Cc: openldap-technical(a)openldap.org
Subject: Re: sasl Kerberos authentication with subordinate
On 01/02/13 11:43 -0800, Wu, James C. wrote:
The getent passwd returns all the users defined in both the internal
and the external ldap servers. When I turned on the debug for
pam_ldap, I saw
su: pam_ldap: could not open secret file /etc/pam_ldap.secret (No such
file or directory)
su: pam_ldap: error trying to bind as user
"uid=peter,ou=People,ou=sub,dc=example,dc=com" (Invalid credentials)

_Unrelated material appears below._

DFT results

r2SCAN run on NiRhAs(100) surface (#129), NiRhAs termination above NiRhAs finished: displacement of surface nickel atoms away from the middle of the slab = -0.05 Å, displacement of surface rhodium atoms away from the middle of the slab = -0.28 Å, displacement of surface arsenic atoms away from the middle of the slab = 0.03 Å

The first error would be generated when searching for the user's DN, which succeeded
(because you're using anonymous binds?). The second error means that the responding
server believes you've provided a bad password for peter.
Can you tell which LDAP server is returning "Invalid Credentials"?
But interesting enough, if I use 'su james' where james is an
user in
the external ldap, then I did not saw any warning or error logs. So I
am wondering why for users in external ldap, it does not require the
secret file. In the /etc/pam_ldap.conf, I did not specify the bindpw value.
I presume that in your pam_ldap configuration, you're specifying only the external
LDAP servers, and that you have configured the external servers to refer queries for the
ou=sub,dc=example,dc=com tree to the internal servers.
Try these to narrow down the problem:
ldapsearch -d -1 -x -H ldap://external_server -b "<base>" -D
"<binddn>" -w "<bindpw>" "uid=peter" dn
ldapsearch -d -1 -x -H ldap://internal_server -b "<base>" -D
"<binddn>" -w "<bindpw>" "uid=peter" dn
ldapwhoami -d -1 -x -H ldap://external_server -D
"uid=peter,ou=People,ou=sub,dc=example,dc=com" -w ldapwhoami -d -1 -x -H
ldap://internal_server -D "uid=peter,ou=People,ou=sub,dc=example,dc=com" -w
Another approach is to proxy queries and binds, with the ldap backend and/or pbind
overlay. See slapd-ldap(5) and slapo-pbind(5).